5. Files & I/O

Use pathlib for cross-platform paths, stream large files, and handle encodings/compression correctly.

Q1 What are some best practices for working with files in Python?

Answer: Always use pathlib for path manipulation, explicitly specify file encoding (e.g., encoding="utf-8"), and use context managers (with open(...)) to ensure files are closed properly.

Explanation: pathlib provides a modern, object-oriented API for filesystem paths that is cleaner and less error-prone than string-based os.path. Failing to specify an encoding can lead to bugs, as the default encoding is system-dependent. For large files, read them line-by-line or in chunks to avoid consuming too much memory.

from pathlib import Path

# Reading
data = Path("data.json").read_text(encoding="utf-8")
# Writing
Path("out.txt").write_text("hello", encoding="utf-8")

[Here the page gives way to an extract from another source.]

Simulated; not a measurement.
{"series": "an adatom's exchange into the top layer, as the face changes (dopant: Ga; its sublattice: cation sites; crystal: InN; cover: none)", "what_changes": "the face", "about": "These values are gathered from the members' own records, and the series may have further members that aren't given here. A pair of members is compared in the methods that have both. The methods disagree on it if two put it in opposite orders, each by more than any stated margin, and it's otherwise too close to tell if one is within that margin. Signs are counted likewise. A percentage is null where the mean size is within the margin. Agreement between methods doesn't show that they're right.", "quantities": [{"quantity": "the barrier from the lowest earlier minimum on the surface to the saddle, in eV", "methods_and_checks": ["Plane-wave PAW DFT on slabs in the DFT code, with no zero-point terms. A learned potential proposed the structures, r²SCAN+rVV10 converged them, and any other method is a single point on those. This sort of step hasn't been checked against measurements. Where 19 of our saddles' energies from the gas were set against experiments, mostly for small molecules on silicon and metals, r²SCAN+rVV10 was off by 0.38 eV on average (76% of their mean size), and too low in 18. On the same structures the error was 0.30 eV (59%) in rev-vdW-DF2, 0.28 eV (56%) in RPBE. RPBE has no dispersion term, so can put a state that dispersion binds, as it does a large adsorbed molecule, far too high. The methods' agreement is therefore also counted without it."], "members": [{"member": "(10-10)", "note": "Its own record lists a doubt. Its displaced atom needn't end in its lowest place, which can lie up to about 1 eV lower.", "r²SCAN+rVV10": 1.03, "HSE06-D3(BJ)": 1.12, "rev-vdW-DF2": 1.19, "RPBE": 1.16}, {"member": "(11-20)", "note": "Its displaced atom needn't end in its lowest place, which can lie up to about 1 eV lower.", "r²SCAN+rVV10": 1.17, "HSE06-D3(BJ)": 1.3, "rev-vdW-DF2": 1.06, "RPBE": 1.11}], "agreement": {"margin": 0.03, "all methods but RPBE": {"on_each_member's_sign": {"agree": 2, "disagree": 0}, "on_each_pair's_order": {"agree": 0, "disagree": 1}}, "all methods": {"on_each_member's_sign": {"agree": 2, "disagree": 0}, "on_each_pair's_order": {"agree": 0, "disagree": 1}}, "HSE06-D3(BJ) against r²SCAN+rVV10": {"on_each_member's_sign": {"agree": 2, "disagree": 0}, "on_each_pair's_order": {"agree": 1, "disagree": 0}, "mean_difference": 0.11, "mean_absolute_difference_as_percent_of_the_mean_size": 10.0, "mean_absolute_difference_in_changes_between_members_as_percent_of_their_mean_size": 28.6}, "rev-vdW-DF2 against r²SCAN+rVV10": {"on_each_member's_sign": {"agree": 2, "disagree": 0}, "on_each_pair's_order": {"agree": 0, "disagree": 1}, "mean_difference": 0.025, "mean_absolute_difference_as_percent_of_the_mean_size": 12.3, "mean_absolute_difference_in_changes_between_members_as_percent_of_their_mean_size": 192.9}, "RPBE against r²SCAN+rVV10": {"on_each_member's_sign": {"agree": 2, "disagree": 0}, "on_each_pair's_order": {"agree": 0, "disagree": 1}, "mean_difference": 0.035, "mean_absolute_difference_as_percent_of_the_mean_size": 8.6, "mean_absolute_difference_in_changes_between_members_as_percent_of_their_mean_size": 135.7}}}, {"quantity": "the largest rise on the whole way from the reactants to the products, any desorption included, in eV", "methods_and_checks": ["Plane-wave PAW DFT on slabs in the DFT code, with no zero-point terms. A learned potential proposed the structures, r²SCAN+rVV10 converged them, and any other method is a single point on those. This sort of step hasn't been checked against measurements. Where 19 of our saddles' energies from the gas were set against experiments, mostly for small molecules on silicon and metals, r²SCAN+rVV10 was off by 0.38 eV on average (76% of their mean size), and too low in 18. On the same structures the error was 0.30 eV (59%) in rev-vdW-DF2, 0.28 eV (56%) in RPBE. RPBE has no dispersion term, so can put a state that dispersion binds, as it does a large adsorbed molecule, far too high. The methods' agreement is therefore also counted without it."], "members": [{"member": "(10-10)", "note": "Its own record lists a doubt. Its displaced atom needn't end in its lowest place, which can lie up to about 1 eV lower.", "r²SCAN+rVV10": 1.03, "HSE06-D3(BJ)": 1.12, "rev-vdW-DF2": 1.19, "RPBE": 1.16}, {"member": "(11-20)", "note": "Its displaced atom needn't end in its lowest place, which can lie up to about 1 eV lower.", "r²SCAN+rVV10": 1.17, "HSE06-D3(BJ)": 1.3, "rev-vdW-DF2": 1.1, "RPBE": 1.11}], "agreement": {"margin": 0.03, "all methods but RPBE": {"on_each_member's_sign": {"agree": 2, "disagree": 0}, "on_each_pair's_order": {"agree": 0, "disagree": 1}}, "all methods": {"on_each_member's_sign": {"agree": 2, "disagree": 0}, "on_each_pair's_order": {"agree": 0, "disagree": 1}}, "HSE06-D3(BJ) against r²SCAN+rVV10": {"on_each_member's_sign": {"agree": 2, "disagree": 0}, "on_each_pair's_order": {"agree": 1, "disagree": 0}, "mean_difference": 0.11, "mean_absolute_difference_as_percent_of_the_mean_size": 10.0, "mean_absolute_difference_in_changes_between_members_as_percent_of_their_mean_size": 28.6}, "rev-vdW-DF2 against r²SCAN+rVV10": {"on_each_member's_sign": {"agree": 2, "disagree": 0}, "on_each_pair's_order": {"agree": 0, "disagree": 1}, "mean_difference": 0.045, "mean_absolute_difference_as_percent_of_the_mean_size": 10.5, "mean_absolute_difference_in_changes_between_members_as_percent_of_their_mean_size": 164.3}, "RPBE against r²SCAN+rVV10": {"on_each_member's_sign": {"agree": 2, "disagree": 0}, "on_each_pair's_order": {"agree": 0, "disagree": 1}, "mean_difference": 0.035, "mean_absolute_difference_as_percent_of_the_mean_size": 8.6, "mean_absolute_difference_in_changes_between_members_as_percent_of_their_mean_size": 135.7}}}, {"quantity": "the reaction energy, in eV", "methods_and_checks": ["Plane-wave PAW DFT on slabs in the DFT code, with no zero-point terms. A learned potential proposed the structures, r²SCAN+rVV10 converged them, and any other method is a single point on those. This sort of step hasn't been checked against measurements. Where 19 of our saddles' energies from the gas were set against experiments, mostly for small molecules on silicon and metals, r²SCAN+rVV10 was off by 0.38 eV on average (76% of their mean size), and too low in 18. On the same structures the error was 0.30 eV (59%) in rev-vdW-DF2, 0.28 eV (56%) in RPBE. RPBE has no dispersion term, so can put a state that dispersion binds, as it does a large adsorbed molecule, far too high. The methods' agreement is therefore also counted without it."], "members": [{"member": "(10-10)", "note": "Its own record lists a doubt. Its displaced atom needn't end in its lowest place, which can lie up to about 1 eV lower.", "r²SCAN+rVV10": -1.19, "HSE06-D3(BJ)": -1.18, "rev-vdW-DF2": -1.18, "RPBE": -1.27}, {"member": "(11-20)", "note": "Its displaced atom needn't end in its lowest place, which can lie up to about 1 eV lower.", "r²SCAN+rVV10": -1.21, "HSE06-D3(BJ)": -1.31, "rev-vdW-DF2": -1.05, "RPBE": -1.14}], "agreement": {"margin": 0.03, "all methods but RPBE": {"on_each_member's_sign": {"agree": 2, "disagree": 0}, "on_each_pair's_order": {"agree": 0, "disagree": 1}}, "all methods": {"on_each_member's_sign": {"agree": 2, "disagree": 0}, "on_each_pair's_order": {"agree": 0, "disagree": 1}}, "HSE06-D3(BJ) against r²SCAN+rVV10": {"on_each_member's_sign": {"agree": 2, "disagree": 0}, "on_each_pair's_order": {"agree": 0, "disagree": 0, "too_close_to_tell": 1}, "mean_difference": -0.045, "mean_absolute_difference_as_percent_of_the_mean_size": 4.6, "mean_absolute_difference_in_changes_between_members_as_percent_of_their_mean_size": null}, "rev-vdW-DF2 against r²SCAN+rVV10": {"on_each_member's_sign": {"agree": 2, "disagree": 0}, "on_each_pair's_order": {"agree": 0, "disagree": 0, "too_close_to_tell": 1}, "mean_difference": 0.085, "mean_absolute_difference_as_percent_of_the_mean_size": 7.1, "mean_absolute_difference_in_changes_between_members_as_percent_of_their_mean_size": null}, "RPBE against r²SCAN+rVV10": {"on_each_member's_sign": {"agree": 2, "disagree": 0}, "on_each_pair's_order": {"agree": 0, "disagree": 0, "too_close_to_tell": 1}, "mean_difference": -0.005, "mean_absolute_difference_as_percent_of_the_mean_size": 6.3, "mean_absolute_difference_in_changes_between_members_as_percent_of_their_mean_size": null}}}]}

Q2 How do you perform atomic file writes to avoid partial files?

Answer: Write to a temporary file in the same directory and os.replace it into place.

Explanation: replace is atomic on the same filesystem; readers never observe a half-written file.

import os, tempfile
from pathlib import Path

def atomic_write(path: Path, data: str):
    with tempfile.NamedTemporaryFile("w", delete=False, dir=path.parent, encoding="utf-8") as tmp:
        tmp.write(data)
        tmp_path = Path(tmp.name)
    os.replace(tmp_path, path)

Q3 How do you read/write compressed files?

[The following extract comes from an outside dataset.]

optB88-vdW; 425 to 475 °C in RPBE. That rate is an upper bound, and the pressure can be several powers of ten off, so any etching, onset or end of growth there is unsure. In rev-vdW-DF2 WO2Cl2's dose is over 10,000 times its vapour pressure at 50 °C, so it would probably just condense there. The model doesn't let it, so any growth there may be false. At 400 °C in r²SCAN+rVV10 the cycles don't settle, but swing, and their mean is given. Such swings need the model's uniform layer, and may not be real. Near or below the simulated amounts of O* and Si*, DFT's layers rebuild the face or react, so their saturation is unsure, and a real face may go on reacting.", "rev-vdW-DF2": 0.0, "r²SCAN+rVV10": 0.0, "optB88-vdW": 0.0, "RPBE": 0.0}, {"member": "WOCl4", "note": "SiO or WOCl3 leaves as fast as its vapour pressure in the model allows at 150 and 550 to 600 °C in optB88-vdW; 425 to 450 °C in RPBE. That rate is an upper bound, and the pressure can be several powers of ten off, so any etching, onset or end of growth there is unsure. Near or below the simulated amounts of CH*, C*, O* and Si*, DFT's layers rebuild the face or react, so their saturation is unsure, and a real face may go on reacting.", "rev-vdW-DF2": 0.0, "r²SCAN+rVV10": 0.0, "optB88-vdW": 0.0, "RPBE": 0.0}, {"member": "WOF4", "note": "SiO leaves as fast as its vapour pressure in the model allows at 550 °C in rev-vdW-DF2; 550 to 625 °C in optB88-vdW. That rate is an upper bound, and the pressure can be several powers of ten off, so any etching, onset or end of growth there is unsure. Near or below the simulated amounts of C*, F*, O* and Si*, DFT's layers rebuild the face or react, so their saturation is unsure, and a real face may go on reacting.", "rev-vdW-DF2": 0.0, "r²SCAN+rVV10": 0.0, "optB88-vdW": 0.0, "RPBE": 0.0}], "agreement": {"margin": 25.0, "all methods but RPBE": {"on_each_member's_sign": {"agree": 0, "disagree": 0, "too_close_to_tell": 11}, "on_each_pair's_order": {"agree": 0, "disagree": 0, "too_close_to_tell": 55}}, "all methods": {"on_each_member's_sign": {"agree": 0, "disagree": 0, "too_close_to_tell": 11}, "on_each_pair's_order": {"agree": 0, "disagree": 0, "too_close_to_tell": 55}}, "r²SCAN+rVV10 against rev-vdW-DF2": {"on_each_member's_sign": {"agree": 0, "disagree": 0, "too_close_to_tell": 11}, "on_each_pair's_order": {"agree": 0, "disagree": 0, "too_close_to_tell": 55}, "mean_difference": 0.0, "mean_absolute_difference_as_percent_of_the_mean_size": null, "mean_absolute_difference_in_changes_between_members_as_percent_of_their_mean_size": null}, "optB88-vdW against rev-vdW-DF2": {"on_each_member's_sign": {"agree": 0, "disagree": 0, "too_close_to_tell": 11}, "on_each_pair's_order": {"agree": 0, "disagree": 0, "too_close_to_tell": 55}, "mean_difference": 0.0, "mean_absolute_difference_as_percent_of_the_mean_size": null, "mean_absolute_difference_in_changes_between_members_as_percent_of_their_mean_size": null}, "RPBE against rev-vdW-DF2": {"on_each_member's_sign": {"agree": 0, "disagree": 0, "too_close_to_tell": 11}, "on_each_pair's_order": {"agree": 0, "disagree": 0, "too_close_to_tell": 55}, "mean_difference": 0.0, "mean_absolute_difference_as_percent_of_the_mean_size": null, "mean_absolute_difference_in_changes_between_members_as_percent_of_their_mean_size": null}}}]}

Answer: Use modules like gzip/bz2/lzma; wrap in text mode for strings.

import gzip
from pathlib import Path

with gzip.open("data.json.gz", "rt", encoding="utf-8") as f:
    text = f.read()

Q4 How do you recursively find files with patterns?

Answer: Use Path.rglob("pattern").

from pathlib import Path
for p in Path("logs").rglob("*.log"):
    print(p)

Q5 When is `mmap` useful?

Answer: For memory-mapped I/O enabling random access to large files without reading them entirely into memory.

Explanation: Great for scanning binary formats; the OS handles paging efficiently.